Highly Toughened Nanostructured Self-Assembled Epoxy-Based Material—Correlation Study between Nanostructured Morphology and Fracture Toughness—Impact Characteristics
Vasudevan Pillay R. Remya, Sundararajan Parani, El Hadji Mamour Sakho, R. Jose Varghese, Rodney Maluleke, Thabang Calvin Lebepe, Sam Masha, Nishar Hameed, Sabu Thomas, Oluwatobi S. Oluwafemi
Abstract
We present an efficient and effective method for preparing a novel self-assembled nanostructured material with high toughness and impact strength from a blend of di-glycidyl ether of bisphenol-A (DGEBA) and epoxidized poly(styrene-block-butadiene-block-styrene) (eSBS55) tri-block copolymer.

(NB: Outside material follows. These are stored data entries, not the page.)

Lu3Mg2InTi2O12 (space group Fm-3m) was studied in ML-r2SCAN, where its E_form equals -3.26 eV per atom.
Within ML-r2SCAN, the orthorhombic C2IrTi4(023) surface (space group Cmcm) is found to have an E_vac − E_F of 3.89 eV.
Within ML-r2SCAN, the triclinic Bi7Cd2In7S22Te(100) surface (space group P-1) is found to have an E_surf of 0.33 J/m^2.
the triclinic CaO5Ti2(21-1) surface (space group P-1) (from the bulk band edges) was studied in ML-r2SCAN, where its VBM depth below vacuum equals 7.06 eV.
An O_{i} center in orthorhombic perovskite InO3Pr (at the chemical potential limit most favorable to the defect) was studied in ML-r²SCAN with HSE06 band edges (remark: further charges may be stable), where its defect formation enthalpy with the Fermi energy at midgap equals 2.62 eV.
the triclinic InN(001) surface (space group P-1) was studied in an ML model of the study of adsorption in HSE06+D4 (starting from r²SCAN's structures), where its energy of adsorption of oxygen from D4-corrected HSE06 equals 1.91 eV.
Within ML-r2SCAN, Y2In on AlN(000-1) is found to have an interfacial energy γ of 1.27 J/m^2.
Within ML-r2SCAN, the tetragonal Cu5Mo2Te8Zn(001) surface (space group P-4m2) is found to have a VBM depth below vacuum of 4.62 eV.
ZrRu2 on diamond(001) was studied in ML-r²SCAN with HSE06 band edges (remark: this method failed a lab check), where its electron barrier height equals 3.88 eV.
A dilute solid solution of barium in alpha-Cr was studied in ML-r2SCAN, where its dissolution energy from the elemental solute equals 6.54 eV.
Within ML-r²SCAN+D3, amorphous Si35Te31Se34 (at.%) (remark: a learned potential made the glass) is found to have an estimated electronic band gap ignoring tail states of 1.74 eV.
amorphous Nb40La34Hf26 oxide was studied in ML-r²SCAN+rVV10 (remark: a learned potential made the glass), where its energy of formation ΔE_f equals -3.43 eV per atom.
Predictions of a model fitted to DFT for materials that may not exist:

crystal, space group, method, modulus of elasticity in shear [GPa]
FeTe12Ir2Os4Pt5, "I23, cubic", ML-r2SCAN, 58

According to ML-r²SCAN, Ti3CdN (Pm-3m) has an rms band velocity at the Fermi level of 2.61 ×10⁵ m/s. According to ML-r²SCAN+rVV10, rhombohedral CuSb6Te10 (R-3m, No. 166) has an rms band velocity at the Fermi level of 3.14 ×10⁵ m/s. At the ML-r²SCAN level, hexagonal V5Sb6 (P6_3/mcm, No. 193) shows an rms band velocity at the Fermi level of 2.03 ×10⁵ m/s. At the ML-r²SCAN level, cubic Hf2Pd (Fd-3m, No. 227) shows an rms band velocity at the Fermi level of 1.69 ×10⁵ m/s. According to ML-r²SCAN, Si6NiCN3O (P3m1) has an rms band velocity at the Fermi level of 4.58 ×10⁵ m/s. At the ML-r²SCAN level, La2Ir3Pd4 (Fmmm) shows an rms band velocity at the Fermi level of 3.31 ×10⁵ m/s. At the ML-r²SCAN+rVV10 level, monoclinic Sr4YTe7 (Cm, No. 8) shows an rms band velocity at the Fermi level of 7.59 ×10⁵ m/s. According to ML-r²SCAN, monoclinic ScIr3RuO4 (C2/m, No. 12) has an rms band velocity at the Fermi level of 4.55 ×10⁵ m/s.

| crystal | symmetry | case | theory | result |
|---|---|---|---|---|
| Ge1 Hg1 Li2 S3 Te1 | Cm | (010) surface | ML-BEEF-vdW, on RPBE's structures | adsorption energy of H by BEEF-vdW 0.7 eV |
| Ge1 Li1 Mn2 | Fm-3m | (110) surface | an ML model of the study of adsorption in HSE06+D4 (starting from r2SCAN's structures) | adsorption energy of H by HSE06+D4 -0.8 eV |
| NaNdS2 | R-3m | (10-11) surface | ML-BEEF-vdW, on RPBE's structures | adsorption energy of HCOO by BEEF-vdW -0.8 eV |
| As6 Cr23 | Fm-3m | (211) surface | ML-DFT-r2SCAN | adsorption energy of H by r2SCAN -1.0 eV |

The field emission scanning electron microscopy and transmission electron microscope results show the nanostructured morphological characteristics of the blends. This study achieved the highest fracture toughness, with a fracture toughness in the form of critical stress intensity factors (KIC) value of 2.54 MPa m1/2, in epoxy/block copolymer blends compared to previous works in the field. The impact strength also increased by 116% compared to neat epoxy. This is a major advancement in epoxy toughening due to the use of a single secondary phase. The resulting highly tough and impact-resistant material is a promising candidate for coating applications in industries such as flooring, building, aerospace, and automobiles.